Поделиться через


Acronyms and Abbreviations

Note

Indexing Service is no longer supported as of Windows XP and is unavailable for use as of Windows 8. Instead, use Windows Search for client side search and Microsoft Search Server Express for server side search.

 

Acronyms and abbreviations merit consideration when you implement a word breaker. In many languages, individual letters of acronyms are separated by periods. Occasionally, words that are not recognized acronyms or abbreviations are abbreviated. For example, "United States of America" may be abbreviated as either "USA" or "U.S.A." Word breakers included with Indexing Service usually identify single-letter words as noise words and treat those words as placeholders during query time.
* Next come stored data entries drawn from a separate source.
Calculated properties

* MgHgTe2 (R3m): a calculation of effective masses (r2SCAN on HSE06's structure, without spin-orbit coupling) energy separation between the VBM and the opposite-spin valence band edge 0.00 eV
Calculated properties

Within HSE06@PBE, the (110) surface of 3C-SiC (6.2-Å-thick slab passivated with hydrogen) is found to have a valence band maximum below the vacuum level of 5.8 eV. Within vdW-DF-cx, AlCl3 (Pm-3m, No. 221) (remark: doubtful) is found to have a hole eff. mass (directional harmonic avg.) of 1.061 m0. The (001) surface of GeO2 (I41/amd, No. 141) (11.4 Å thick film) was studied in GGA-PBE, where its surface formation energy equals 1.8 J m-2. Within r²SCAN, ordered K2.5Na0.5Sb (P3m1, No. 156) (remark: doubtful) is found to have a hole eff. mass (directional harmonic avg.) of 1.392 m0. As substituting for Se in Mg2SnZn3S3Se3 (P31m) (1 in 9) was studied in r²SCAN (remark: doubtful), where its net spin magnetic moment per cell equals 1 μ_B. Within SevenNet-0 (machine-learned potential), Ga substituting for Zn (site 1 of 2) in MgZn3O4 (Amm2) (1 in 12) is found to have an energy of substitution of -0.3 eV. A substitutional phosphorus impurity at the selenium site (P_{Se}) in a sheet of HfSeTe (1 out of 12) was studied in GGA-PBEsol, where its a equals 3.789 Å, its geometric thickness (center to center of the outermost atoms) equals 3.351 Å, its average bond length at the dopant site (3 nearest neighbors) equals 2.491 Å and its relative change in area per atom equals -0.313 %. A neutral vacant iron site (Vac_{Fe}) in FePt2Hg (P4/mmm, No. 123) (32-atom supercell, elemental reference states) was studied in MACE-MPA-0 (machine-learned potential), where its defect formation enthalpy ΔHf equals 1.4 eV. cubic LuCu5 was studied in r²SCAN, where its mean density of states in a window of roughly ±0.4 eV centred on EF equals 0.470 states/eV per atom. Within GGA-PBE, substitutional manganese (Mn_{Cu}) in Cu (Fm-3m, No. 225) (1 out of 27) is found to have an energy of substitution of 0.4 eV. Within GGA-PBE, the (010) surface of SnPb2SiCGe3 (Amm2, No. 38) (20.7 Å thick film) is found to have a mean density of states in a window of roughly ±0.2 eV centred on EF of 0.289 states/eV per atom. In experiments on MgMnGe (P4/nmm), a = 3.97, c = 6.552 Å (diffraction). Within GGA-PBE, MgMnGe (P4/nmm, No. 129) is found to have an a of 3.884 Å and a unit-cell parameter c of 6.511 Å. BiSbSeTe2 (R3m, No. 160) was studied in PET-OMat-S+D3(BJ) (machine-learned potential), where its cell volume per atom equals 31 Å3/atom. A substitutional indium impurity at the magnesium site (In_{Mg}) (next to 3 S and 1 Se) in Mg3S2Se (P3m1, No. 156) (1 out of 12) was studied in BLYP (remark: doubtful: the moment doesn't fit the electron count, so bands are partly filled on this k-mesh), where its net spin magnetic moment per cell equals 0.555 μ_B and its largest atomic spin magnetic moment equals 0.174 μ_B. A 2D sheet of Sn3PbO4 was studied in HSE, where its theoretical electronic band gap equals 3.6 eV. F substituting for O in tetragonal LaOCl (P4/nmm) (1 in 8) was studied in GGA-PBE, where its energy of substitution equals 1.2 eV.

Calculated properties

r²SCAN gives Ca1 O4 Y1(010) [Cm] (3.7 Å film) a work function Φ of 5.0 eV.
First-principles data

According to HSE06//r2SCAN+rVV10, the reaction HBr(g) → HBr(surface, split or whole) on HBr-covered InP(110) (6.1 HBr/nm², initially bare) (1.47 nm^2 surface supercell) (remark: r2SCAN+rVV10 missed its lab check on metals; a rebuilt layer, which a real surface needn't reach) has a coverage-averaged reaction energy, 0 → this coverage of -1.25 eV and a coverage-averaged reaction energy, 4.1 nm⁻² → this coverage of -0.41 eV.
At the r2SCAN+rVV10 level, the reaction N(surface) + 3/2 F2(g) → 3 F(surface) + 1/2 N2(g) on restructured bare (0001)-oriented beta-Si₃N₄ surface after exchanging 2.0 × 10¹⁴ N atoms/cm² for 3 F apiece (1.50 nm^2 surface supercell) (remark: not checked against measurements; a rebuilt layer, which a real surface needn't reach; its edge-sharing tetrahedra may be unusually reactive) shows a coverage-averaged reaction energy, 0 → this coverage of -16.72 eV.
According to rev-vdW-DF2//r2SCAN+rVV10, the reaction 1/2 H2(g) → H(surface) on H-saturated Si(110) (one H bonded to each top Si atom) after 4.8 H per nm² has been adsorbed (1.25 nm^2 surface supercell) (remark: r2SCAN+rVV10 missed its lab check on metals; a rebuilt layer, which a real surface needn't reach) has a coverage-averaged reaction energy, 0 → this coverage of 0.08 eV and a coverage-averaged reaction energy, 3.2 nm⁻² → this coverage of 0.04 eV.
At the r2SCAN+rVV10 level, the reaction 1/2 O2(g) → O(surface) on Ge(100)-p(2×2) + 12.5 O/nm², adsorbed on the bare buckled-dimer surface (1.28 nm^2 surface supercell) (remark: this method missed its lab check on metals; a rebuilt layer, which a real surface needn't reach) shows a coverage-averaged reaction energy, 0 → this coverage of -2.79 eV and a coverage-averaged reaction energy, 9.4 nm⁻² → this coverage of -2.71 eV.
At the RPBE//r2SCAN+rVV10 level, the reaction 1/2 S2(g) → S(surface) on S-covered Al(111) at a coverage of 14.5 S atoms/nm², starting from the clean surface (0.83 nm^2 surface supercell) (remark: r2SCAN+rVV10 missed its lab check; a rebuilt layer, which a real surface needn't reach) shows a coverage-averaged reaction energy, 0 → this coverage of -2.09 eV and a coverage-averaged reaction energy, 10.9 nm⁻² → this coverage of -2.19 eV.
According to RPBE//r2SCAN+rVV10, the reaction F(g) → F(surface) on initially clean RuAl(110) after adsorption of 23.9 F atoms per nm² (1.00 nm^2 surface supercell) (remark: r2SCAN+rVV10 missed its lab check; a rebuilt layer, which a real surface needn't reach; r2SCAN+rVV10's magnetism here may be an artefact) has a coverage-averaged reaction energy, 0 → this coverage of -4.64 eV.
At the r2SCAN+rVV10 level, the reaction HCl(g) → HCl(surface, split or whole) on initially bare Si0.5Ge0.5(100), with buckled dimers (p(2×2)), after adsorbing 6.5 HCl per nm² (1.23 nm^2 surface supercell) (remark: this method missed its lab check on metals; a rebuilt layer, which a real surface needn't reach; one random arrangement of the alloy) shows a coverage-averaged reaction energy, 0 → this coverage of -1.77 eV and a coverage-averaged reaction energy, 4.9 nm⁻² → this coverage of -0.98 eV.
At the rev-vdW-DF2//r2SCAN+rVV10 level, the reaction 1/2 Cl2(g) → Cl(surface) on initially bare Ir(111), after adsorbing 3.9 Cl per nm² (0.76 nm² cell) (remark: r2SCAN+rVV10 missed its lab check) shows a coverage-averaged reaction energy, 0 → this coverage of -1.71 eV and a coverage-averaged reaction energy, 1.3 nm⁻² → this coverage of -1.67 eV.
formula; symmetry; system; theory; atomic volume [Å³/atom]
CaNiAg4; P-6m2; -; r2SCAN+rVV10; 19.0
SrLaBiS; R3m; -; r²SCAN; 32.6
Sr3CaBr8; I4/mmm; +1.5% uniaxial strain along [001]; r2SCAN+rVV10; 32.6
TaFeNiAl; I-4m2; -; r²SCAN; 13.2
KCdP; P6_3/mmc; -; LDA; 25.6
Li2TeI6; P-31m; -; HSE06+D3; 36.1
ordered Sc0.5Al0.5N; P4/mmm; biaxial ε∥ = +3.6%, (001) plane; PET-MAD-S 1.6+D3(BJ) (machine-learned potential); 10.4
Y2B2O4SeS; Cm; -; SevenNet-0 (machine-learned potential); 19.5
Mg3Hf2TiIr3Ga3; Imm2; biaxial ε∥ = +2.4%, (001) plane; r²SCAN; 16.0
Ba2Zn2SiPb; P-6m2; -; vdW-DF; 32.5
Ca2PbSb2; Immm; -; BEEF-vdW; 31.6
Zn5Se3Te2; Imm2; -; r²SCAN; 25.0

Simulation summary

crystal & symmetry & case & theory & result \\
\hline
Cr1 Rh2 & Cmcm & - & HSE06 & theoretical band gap 0.00 eV \\
BeZn2Se2Te & P3m1 & - & r2SCAN & formation energy -0.73 eV/atom \\
O1 Rb4 Se1 & P4/mmm & - & LDA & hole mass (harmonic mean over directions) 3.049 m_e \\
Hf2 N2 S1 & P6$_{3}$/mmc & - & PET-MAD-S 1.6 (machine-learned potential) & elastic constant C44 58.01 GPa; Poisson's ratio (Hill average) 0.337; longitudinal speed of sound in a polycrystal 5.075 km/s; transverse speed of sound in a polycrystal 2.517 km/s; elastic Debye temperature 347.4 K \\
TiCoBi & F-43m & - & PBEsol & formation energy -0.36 eV/atom \\
Ga3 O7 V1 & R3m & +2% biaxial strain in the (11-20) plane, other dimensions held & r2SCAN & static dielectric constant 10.2 \\
Co1 Ge1 & Pnma & - & r2SCAN-L & formation energy -0.11 eV/atom \\
Ba1 Bi1 Ca1 F1 & P4/nmm & - & SevenNet-l3i5+D3(BJ) (machine-learned potential) & formation energy -1.95 eV/atom \\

Calculated properties

Within r²SCAN, an In atom (bonded to 5 O; 2.58 Å from the defect) at interstitial H (charge +1; as a hydroxyl; nearest metals Zn at 2.3 Å, In at 2.6 Å, In at 2.8 Å, In at 2.9 Å and Zn at 3.2 Å) in amorphous InZnO_x (In/Zn = 1/2) (remark: not checked against measurements; a learned potential made the glass; without the cell's charged background, about 0.2 eV higher per unit of positive charge; with the core hole its sign may differ) is found to have an initial-state In 1s binding-energy shift (relative to its element's mean in the defect-free film) of 0.24 eV and an initial-state In 1s binding-energy shift (relative to the same atom without the defect) of 0.10 eV.
an isolated neutral Hf–W atom pair (lowest electronic state found, relative to the separate atoms) was studied in scalar-relativistic r2SCAN (remark: not checked against measurements), where its interaction energy (0.4 Å apart) equals 10120.4 eV, its interaction energy (0.45 Å apart) equals 7052.2 eV, its interaction energy (0.5 Å apart) equals 4960.6 eV, its interaction energy (0.6 Å apart) equals 2519.1 eV, its interaction energy (0.7 Å apart) equals 1345.4 eV and its interaction energy (0.8 Å apart) equals 755.2 eV.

During query time, a word breaker that is not aware of common acronyms, or that does not recognize abbreviations, converts the abbreviation "U.S.A." into "U," "S," and "A." This decomposition does not provide enough information to match words in the full-text index because all the query terms are noise words. When you create a word breaker, it is recommended that the word breaker remove the periods that separate the letters of acronyms. In the example, "U.S.A." is stored as "USA" and a query term that contains "U.S.A." actually queries for "USA." If a word breaker processes an abbreviation, the period in that abbreviation is not treated as an EOS break. Because of this, a word breaker might not correctly identify an EOS break if the abbreviation is at the end of the sentence.